-- YOUR TASKS --
**a)** Please list every phrase that appears in quotation marks in the passage on silver coinage below.
**b)** Answer the following from the passage on silver coinage.
(i) From whose speech is the excerpt taken?
(ii) What is presented as a sufficient remedy?
(iii) According to the free-coinage orators, who is being enriched by the fall of prices and increase of burdens?

-- READING PASSAGE --

+--

Compare the contentiousness of the preceding with this strictly argumentative excerpt from a speech of Carl Schurz.

Mark well that all these evil consequences are ascribed to the demonetization of silver in the United States alone - not to its demonetization anywhere else. This is to justify the presentation, as a sufficient remedy, of the free coinage of silver in the United States alone, "without waiting for the aid or consent of any other nation." This platform is amplified by free-coinage orators, who tell us that the act of 1873, called "the crime of 1873," has surreptitiously "wiped out" one half of the people's money, namely, silver; that in consequence the remaining half of our metallic money, namely, gold, as a basis of the whole financial structure, has to do the same business that formerly was done by gold and silver together; that thereby gold has risen to about double its former purchasing power, the gold dollar being virtually a 200-cent dollar; that the man who produces things for sale is thus being robbed of half the price, while debts payable on the gold basis have become twice as heavy, and that this fall of prices and increase of burdens is enriching the money changers and oppressing the people.

+--

-- STORED DATA --
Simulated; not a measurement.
{"formula": "LiTiVO5", "space_group": "C2/c", "property": "electric field gradients and quadrupole couplings", "method": {"name": "r²SCAN", "program": "dft", "known_error": "In our tests on 74 crystals, 83 quadrupole couplings of various elements lay typically 10% from the measured ones, and within 25% four times in five, though small ones can be far off."}, "notes": ["The gradients are for atoms at rest. Vzz is the tensor's principal value of largest size. A coupling is the size of eQVzz/h, for the isotope's tabulated quadrupole moment Q (Stone, IAEA, INDC(NDS)-0833, 2021). A site's number counts its element's sites in the structure's order.", "The remaining notes are on the crystal's structure and ground state.", "In a chromate or an alkali metal's vanadate, the gap in r²SCAN can be too wide, as four were by 15 to 23% in our tests."], "caution": "Some of these results are doubtful; see the notes after them.", "values": {"sites": {"Li": {"Vzz_1e21_V_per_m2": 0.22, "asymmetry": 0.26, "isotope": "7Li", "quadrupole_coupling_size_MHz": 0.211, "highest_NQR_line_MHz": 0.107}, "Ti": {"Vzz_1e21_V_per_m2": -8.7, "asymmetry": 0.36, "isotope": "49Ti", "quadrupole_coupling_size_MHz": 52.0, "highest_NQR_line_MHz": 11.0}, "V": {"Vzz_1e21_V_per_m2": 1.39, "asymmetry": 0.54, "Vzz_axis": "along a", "isotope": "51V", "quadrupole_coupling_size_MHz": 1.75, "highest_NQR_line_MHz": 0.364}, "O1": {"Vzz_1e21_V_per_m2": 0.73, "asymmetry": 0.65, "isotope": "17O", "quadrupole_coupling_size_MHz": 0.449, "highest_NQR_line_MHz": 0.126}, "O2": {"Vzz_1e21_V_per_m2": 2.62, "asymmetry": 0.86, "isotope": "17O", "quadrupole_coupling_size_MHz": 1.62, "highest_NQR_line_MHz": 0.439}, "O3": {"Vzz_1e21_V_per_m2": 2.7, "asymmetry": 0.33, "isotope": "17O", "quadrupole_coupling_size_MHz": 1.67, "highest_NQR_line_MHz": 0.491}}}, "structure": {"cell": {"a": 6.342, "b": 8.999, "c": 7.089, "beta": 113.35}, "sites": [["Li", "4e", 0, 0.286, 0.25], ["Ti", "4a", 0, 0, 0], ["V", "4e", 0, 0.6945, 0.25], ["O", "4e", 0, 0.0716, 0.25], ["O", "8f", 0.1371, 0.1946, 0.635], ["O", "8f", 0.1911, 0.4169, 0.9303]], "relaxed_in": "r²SCAN", "starting_structure": "a calculated one from the Alexandria database"}, "ground_state": {"method": "r²SCAN", "program": "dft", "energy_above_hull_meV_per_atom": 43, "magnetic_order": "none"}, "notes_on_the_results": {"notes": ["By Löwdin's projections, V's d orbitals hold 3.24 electrons, and dxy + dx²−y² − (dxz + dyz)/2 − dz² is +0.04, with z along the axis of Vzz. These counts move charge from anions to cations, so they compare only between sites with like neighbours, and to about 0.03 electron. A positive imbalance makes Vzz more positive, but uneven p orbitals, which aren't counted, often outweigh it.", "Where the asymmetry is near 1, Vzz's sign and axis say little."]}, "run_times": {"this_property": ["r²SCAN single point with electric field gradients (16 atoms, 245 k-points): 10 s on 16 vCPUs (Intel Xeon).", "r²SCAN single point (16 atoms, 245 k-points): 28 s on 16 vCPUs (Intel Xeon).", "Together these used 10 vCPU-minutes."]}}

+--

-- ANSWERS BY TASK --
**a)**
- "without waiting for the aid or consent of any other nation"
- "the crime of 1873"
- "wiped out"

**b)**
(i) Carl Schurz's.
(ii) The free coinage of silver in the United States alone.
(iii) The money changers.